- August 26, 2020
- In The News
TWO KENOSHA SHOOTINGS AND ONE RUSH TO JUDGEMENT
I understand the outrage, the shock, the horror, the disbelief, and the unfiltered emotions surrounding street violence. I have been a criminal law attorney for more than 27 years. I served as a local prosecutor in Manhattan and a federal prosecutor in Detroit. I am now a criminal defense attorney who handles both state and federal cases.
I understand the system and how investigations work. I struggle, however, to understand why people on both side of an issue rush to judgment. Is it because people see an opportunity to advance their agenda? Is it because no one wants the facts to get in the way of a good theory? Is it because people start with the conclusion first and then try to find the “facts”? Whatever the reason, rushing to judgment is not constructive and does little to bring about change.
I have more questions than answers regarding recent events in Kenosha, Wisconsin. Based on media reports, I understand that Jacob Blake, an African-American man, is paralyzed from the waist down after being shot by police. Video shows Mr. Blake walking away from officers who presumably ordered him not to do so. Mr. Blake then opens a car door and appears to reach inside. A police-officer then shoots Mr. Blake multiple times. Some media reports suggest Mr.
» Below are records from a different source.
Within DFT-LDA, tetragonal intermetallic Ca<sub>2</sub>ZnSn in P4/mmm is found to have a DOS near E<sub>F</sub> (about ±0.2 eV) of 0.347 states/eV per atom and a Fermi velocity averaged over the Fermi surface of 7.363 10⁵ m/s.
Within SCAN+rVV10, trigonal Cd1 Ge2 Se1 Te2 in P3m1 is found to have a V/N of 25.3 Å³ per atom.
Within r2SCAN meta-GGA, trigonal strontium tin fluoride (SrSnF<sub>6</sub>) in P312 (under +1.8% shear between [11-20] and [1-100]) is found to have an energy difference ΔE with respect to the unstrained lattice of 0.099 meV/atom and a stress in shear of 0.105 GPa.
tetragonal intermetallic Zr<sub>2</sub>TiAu in P4/mmm was studied in WC, where its DOS near E<sub>F</sub> (about ±0.2 eV) equals 0.849 states/eV per atom and its Fermi velocity averaged over the Fermi surface equals 2.727 10⁵ m/s.
Within GW (G₀W₀@HSE06), tetragonal PbMgCs₂Te₄ in I4̄2m is found to have a calculated E<sub>g</sub>^dir of 1.866 eV.
Within PET-OMAD-S (machine-learned potential), tetragonal ordered In<sub>0.5</sub>Al<sub>0.5</sub>Sn in P4/mmm (remark: doubtful: it relaxed to a cell whose proportions differ from the given one's by over 8%) is found to have a K<sub>0</sub> of 52 GPa.
Within DFT-LDA, Si2Te3S in C2 is found to have an enthalpy of mixing ΔH<sub>mix</sub> from the I-42d end members SiS<sub>2</sub> and SiTe<sub>2</sub> of 21.91 meV/atom.
hexagonal intermetallic Ti<sub>2</sub>PdAgAl<sub>2</sub> in P-6m2 was studied in PBEsol+SOC, where its DOS near E<sub>F</sub> (about ±0.2 eV) equals 0.826 states/eV per atom.
tetragonal sodium tellurate(VI) (Na<sub>2</sub>TeO<sub>4</sub>) in I4/mmm was studied in DFT (PBEsol) (remark: without LO-TO splitting), where its maximum zone-center phonon frequency (no LO-TO splitting) equals 742 cm⁻¹.
Within mTASK, orthorhombic Al5 N2 P1 Sb2 in Imm2 is found to have a DOS near E<sub>F</sub> (about ±0.2 eV) of 0.235 states/eV per atom.
Within HSE06 hybrid DFT, Zr5Ru3 in P4/mmm (-0.75% uniaxial strain along [110]) is found to have a minimum optical phonon frequency ω<sub>min</sub> at the Γ point (imaginary modes negative) of 64.84 cm⁻¹.
cubic Mn<sub>2</sub>FeGa was studied in r2SCAN meta-GGA, where its Fermi velocity averaged over the Fermi surface equals 2.327 10⁵ m/s and its maximum local spin moment equals 3.318 Bohr magnetons.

First-principles data

[r2SCAN] cubic CdIn2S4: crystal density = 4.80 g/cm^3, formation energy ΔE_cp relative to the most competing phases = -35 meV per atom, cohesive energy of the solid = 3.34 eV/atom; vs observed: density = 4.85 g/cm³ (cadmoindite, given as specific gravity)
[r²SCAN+rVV10] Sn3(BO3)2 (space group R-3c): crystal density = 4.96 g/cm^3, formation energy ΔE_cp relative to the most competing phases = 201 meV per atom, cohesive energy of the solid = 5.43 eV/atom
[PBEsol] Mo2TcH (space group P-3m1): crystal density = 10.29 g/cm^3, total density of states (TDOS) at E_F = 0.48 per eV per atom
[r2SCAN] RaAuSi (space group P-6m2): crystal density = 8.71 g/cm^3, formation energy ΔE_cp relative to the most competing phases = 53 meV per atom, cohesive energy of the solid = 3.73 eV/atom, total density of states (TDOS) at E_F = 0.75 per eV per atom
[r2SCAN] NiAl2 (space group Fm-3m): crystal density = 4.18 g/cm^3, formation energy ΔE_cp relative to the most competing phases = 89 meV per atom, cohesive energy of the solid = 4.39 eV/atom, total density of states (TDOS) at E_F = 0.42 per eV per atom
[r2SCAN] CaZn(SeCN)4 (space group I-4): crystal density = 2.75 g/cm^3, formation energy ΔE_cp relative to the most competing phases = 347 meV per atom, cohesive energy of the solid = 4.63 eV/atom
[r²SCAN+rVV10] ThP2S6 (space group P4_2/m): crystal density = 3.43 g/cm^3, formation energy ΔE_cp relative to the most competing phases = -29 meV per atom, cohesive energy of the solid = 4.53 eV/atom
[r2SCAN] LaSb2 (space group Cmcm): crystal density = 7.04 g/cm^3, formation energy ΔE_cp relative to the most competing phases = 41 meV per atom, cohesive energy of the solid = 4.00 eV/atom, total density of states (TDOS) at E_F = 0.44 per eV per atom
[r2SCAN] TiFe (space group Pm-3m): crystal density = 6.79 g/cm^3, cohesive energy of the solid = 4.90 eV/atom, total density of states (TDOS) at E_F = 0.187 per eV per atom; vs observed: density = 6.5 g/cm³ (CsCl type)
[r2SCAN] Pt2CuZn (space group P4/mmm): crystal density = 15.60 g/cm^3, formation energy ΔE_cp relative to the most competing phases = 1 meV per atom, cohesive energy of the solid = 4.58 eV/atom, total density of states (TDOS) at E_F = 0.36 per eV per atom
[r²SCAN+rVV10] SmOI (space group P4/nmm): crystal density = 6.60 g/cm^3, formation energy ΔE_cp relative to the most competing phases = -205 meV per atom
[r2SCAN] Ag2SnTeI2 (space group R3m): crystal density = 5.70 g/cm^3, formation energy ΔE_cp relative to the most competing phases = 48 meV per atom, cohesive energy of the solid = 2.57 eV/atom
Computed values

ZrTi3Co2Ge2 (zirconium titanium cobalt germanide) (#6) / PBEsol (remark: doubtful: the cell and its end members may not have kept one structure) / energy relative to the composition-weighted average of Zr2CoGe and Ti2CoGe in their Pmc21 forms: -3.499 meV per atom
ZrTiCoGe (zirconium titanium cobalt germanide) (#26) / PET-OMat-S (machine-learned potential) (remark: doubtful: the cell and its end members may not have kept one structure) / energy relative to the composition-weighted average of Zr2CoGe and Ti2CoGe in their Pmc21 forms: 21.08 meV per atom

Computed values

| Formula | System | Functional | Remark | net Ir GPC at 100 °C [atoms/nm²] |
|---|---|---|---|---|
| thermal Ir ALD on Ir(111) (Ir(Me-amd)(CO)₂ + B₂H₆) | doses: 10 Pa for 2 s then 100 Pa for 10 s, with 5 s purges, Me-amd: N,N'-dimethylacetamidinate | a mean-field microkinetic model on optB88-vdW//rev-vdW-DF2 (worse than guessing on published processes) | this model missed its lab check; the model has no sink for the precursor's carbon, so any that stays limits growth; saturation is unsure, as dense layers rebuild the surface; no growth of Ir, with solid BN favoured; that may be false, as this functional puts deposition too far uphill | 0.086 |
First-principles data

With LDA, we obtain for the (010) surface of Ti2NbN3 (Immm) (8.6 Å film) a calculated band gap of 0.00 eV.
Calculations on the (11-20) surface of In3AlP4 (P3m1) (6.1 Å film) with PBEsol yield a calculated band gap of 1.18 eV. Experimentally, In3AlP4 (alloy, P63mc) has a band gap of 2.05 eV (nanostructure, 300 K, cathodoluminescence).
Calculations on PdTa2S2Se4 (C2/m) with PBE+D3(BJ) yield a calculated band gap of 0.00 eV.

Blake had struggled with officers prior to his walking around the front of the vehicle and opening the driver’s door.
Why did multiple police officers attempt to restrain Mr. Blake? Why were the officers there in the first place? Did officers attempt to use less-than-lethal force before Mr. Blake walked to a vehicle and opened the door? What was Mr. Blake reaching for inside the vehicle? What justification to use deadly force did the shooting officer perceive? These questions, and many more, require answers – before rushing to judgment.
As for the “protests” following the shooting, apparently the National Guard and federal law enforcement have been called to restore order after nights of violence in Kenosha. Most notably, last night two people were reportedly killed by gunfire. One widely circulated video shows a man with a rifle being chased by a crowd. When the man falls to the ground, people attack him. The man defends himself and fights back using the firearm.
Why was the armed man (believed to be Kyle Rittenhouse) being chased? Why was the armed man there in the first place? What does Wisconsin law require for someone to lawfully defend themselves with deadly force? Is being chased by a mob sufficient? How much disparity in numbers or force is enough? Did the armed man honestly and reasonably believe that the use of deadly force was immediately necessary to stop the threat of death or serious physical injury to himself or a third person (as is the standard in Michigan)?
For now, there are certainly more questions than answers.